I'll have to get you specific recipes when I'm home, but the one we usually make starts with ground pork and shrimp. You chop half the shrimp into chunks and grind the rest in the food processor. Mix all the shrimp and pork. Separate an egg and give the yolk to the dog. Beat the white a little with cornstarch and add to the meat. Then you take a couple of leeks, cut them into 4" lengths (throwing away the roots and the darker green bits; you just want the white, yellow, and light green part), and then carefully cut each one lengthwise, so you've got a sort of half log. Hold each under running water by one end, and then fan the other end out to rinse out any sand. Turn it around and to that do the other side. When they're all clean, chop them up on the cutting board. This is far more flavorful than cabbage. Mix them into the meat, and then add all the sauces.

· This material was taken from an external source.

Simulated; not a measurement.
{"formula": "CaY5Ru4", "space_group": "P4/mmm", "property": "electric field gradients and quadrupole couplings", "method": {"name": "r²SCAN", "program": "dft", "known_error": "In our tests on 74 crystals, 83 quadrupole couplings of various elements lay typically 10% from the measured ones, and within 25% four times in five, though small ones can be far off."}, "notes": ["The gradients are for atoms at rest. Vzz is the tensor's principal value of largest size. A coupling is the size of eQVzz/h, for the isotope's tabulated quadrupole moment Q (Stone, IAEA, INDC(NDS)-0833, 2021). A site's number counts its element's sites in the structure's order."], "structure": {"cell": {"a": 3.424, "c": 19.577}, "sites": [["Ca", "1a", 0, 0, 0], ["Y", "1d", 0.5, 0.5, 0.5], ["Y", "2h", 0.5, 0.5, 0.1591], ["Y", "2h", 0.5, 0.5, 0.3284], ["Ru", "2g", 0, 0, 0.2373], ["Ru", "2g", 0, 0, 0.4136]], "relaxed_in": "r²SCAN", "starting_structure": "a calculated one from the Alexandria database"}, "values": {"sites": {"Ca": {"Vzz_1e21_V_per_m2": -1.07, "asymmetry": 0.0, "Vzz_axis": "along c", "isotope": "43Ca", "quadrupole_coupling_size_MHz": 1.06, "highest_NQR_line_MHz": 0.227}, "Y1": {"Vzz_1e21_V_per_m2": 0.69, "asymmetry": 0.0}, "Y2": {"Vzz_1e21_V_per_m2": 2.7, "asymmetry": 0.0}, "Y3": {"Vzz_1e21_V_per_m2": -0.67, "asymmetry": 0.0}, "Ru1": {"Vzz_1e21_V_per_m2": 2.85, "asymmetry": 0.0, "isotope": "101Ru", "quadrupole_coupling_size_MHz": 31.7, "highest_NQR_line_MHz": 9.51}, "Ru2": {"Vzz_1e21_V_per_m2": 0.25, "asymmetry": 0.0, "isotope": "101Ru", "quadrupole_coupling_size_MHz": 2.75, "highest_NQR_line_MHz": 0.826}}}, "ground_state": {"method": "r²SCAN", "program": "dft", "energy_above_hull_meV_per_atom": 28, "magnetic_order": "none"}, "notes_on_the_results": {"notes": ["At Y1, Y2, Y3, Ru1 and Ru2, a coarser mesh of k-points may change the gradient by up to a quarter, or by 0.04 × 10²¹ V/m² where it is small."]}, "run_times": {"this_property": ["r²SCAN single point with electric field gradients (10 atoms, 1,734 k-points): 17 s on 16 vCPUs (AMD EPYC).", "r²SCAN single point with electric field gradients (10 atoms, 800 k-points): 45 s on 4 vCPUs (AMD EPYC).", "Together these used 7.5 vCPU-minutes."]}}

Now I can't remember all of it, but there's soy sauce, shrimp sauce, sesame oil, Chinese barbecue sauce (or Chinese tomato sauce, if you can't find it, but the BBQ sauce is also called Char Sui), sugar, allspice (really), and maybe something else I'm forgetting. Mix all this together and then try to get it all off your fingers again. Good luck with that.
Separate another egg, and give the yolk to the dog again. Preferably right on his food, so he has to eat it. Plug in the deep fryer (I have a Delonghi), or put enough oil in a wok or something to deep fry a couple at a time, and heat it up. Get a platter and cover it with plastic wrap, loose at one end (so's you can put stuff in there). This keeps them from drying out while you're waiting for them to fry. Get a pastry brush, cutting board, your filling, a spoon, your egg roll or spring roll wrappers, and your egg white, beaten enough so it'll spread. Take each wrapper and put it in front of you with one corner pointing down. There are different ways to fill and fold an egg roll. This is how I do it. Swipe the side and top corners with egg white, and then spoon about, oh, 1/4 cup or so of filling in the middle in a sort of log shape, going right-left. Fold one side point tightly towards the middle, and then the other one to overlap it, also tightly against the filling. Make sure your resulting sides are straight up and down. Then take the bottom and pull it up tightly over the filling, and then roll it up towards the top, sealing with the eggy top point. Place under plastic wrap and repeat. If you have a small child and another pastry brush, occupy the child with their own little wrapper (minus filling), and then fry it for them. They'll love that. We fry our egg rolls for 3 minutes, 2 or 3 at a time, and try to eat them immediately. If you keep them warm in the oven, we find they get a little chewy.
However, leftover egg rolls are great warmed up in the oven on a cookie sheet.
The other recipe we've tried recently involved crab meat, and was wonderful. I'll have to find that when I get home.